How marketers and legal teams can navigate new privacy regulations

Marketers and legal teams must navigate an evolving patchwork of privacy regulations and complications.

As consumer privacy regulations have changed the way business is conducted, marketers must work closely with their legal teams to rethink how they track and communicate with consumers.

Europe’s General Data Protection Regulation (GDPR) and the California Consumer Privacy Act (CCPA) expand protections for consumers with regard to the use of their personal information online. GDPR and CCPA have different requirements, but they both put the onus on businesses that fall under these laws to notify consumers of the information collected on them and to allow them to opt out of having that data tracked. Failure to do so can result in large fines and penalties.

Restricted use of consumer data is forcing B2C digital marketers to reevaluate loyalty programs, location-based data on apps and other personalization strategies, according to Chief Marketer. But it also means brands have the opportunity to build trust through transparency with their customers, and companies will become better stewards of personal data by building privacy protections into their marketing platforms.

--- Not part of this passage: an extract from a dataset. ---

Calculated properties

ScFeGe in P-62m, spins ferromagnetic / LAK (remark: doubtful: it includes the strain energy of another functional's geometry) / E_form: -0.5 eV/atom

As brands work with their legal teams to navigate these issues, striking the balance between customer experience and compliance is a delicate art that requires intentional effort on both sides of the table.

With 23 years in the business, Stu Ingis, chairman of Venable LLP and co-chair of the e-commerce, privacy and cybersecurity group at the firm, helps marketers navigate these challenges. Ingis also represents leading marketing and advertising trade associations in legal and policy matters, serving as counsel to the Association of National Advertisers (ANA), Interactive Advertising Bureau (IAB) and Digital Advertising Alliance (DAA).

Ingis shares recommendations about how marketers and legal teams can best work together to create campaigns, messaging and content that’s both compelling and compliant with privacy regulations.

When’s the ideal moment in the production process for the legal team to first review a brand’s marketing concept: far ahead in the planning phase or when the team is down to the final assets?

Stu Ingis (SI): It depends on the level of depth of the internal counsel. If they’re a sophisticated internal counsel, sometimes they can review not at all or at the end. But if it’s a one-off or if people are planning a big campaign, it’s better to seek guidance on the front end to set the parameters. Then, once the content is created, it’s always a good idea to get a second set of external eyes, even if it’s just a quick look at the content.

When marketers submit copy for legal review, it’s often returned with a lot of legalese, sometimes sparking disagreements between marketing and legal departments. How do you balance the need for building the best creative with the mission-critical imperative for a brand to comply with laws and regulations?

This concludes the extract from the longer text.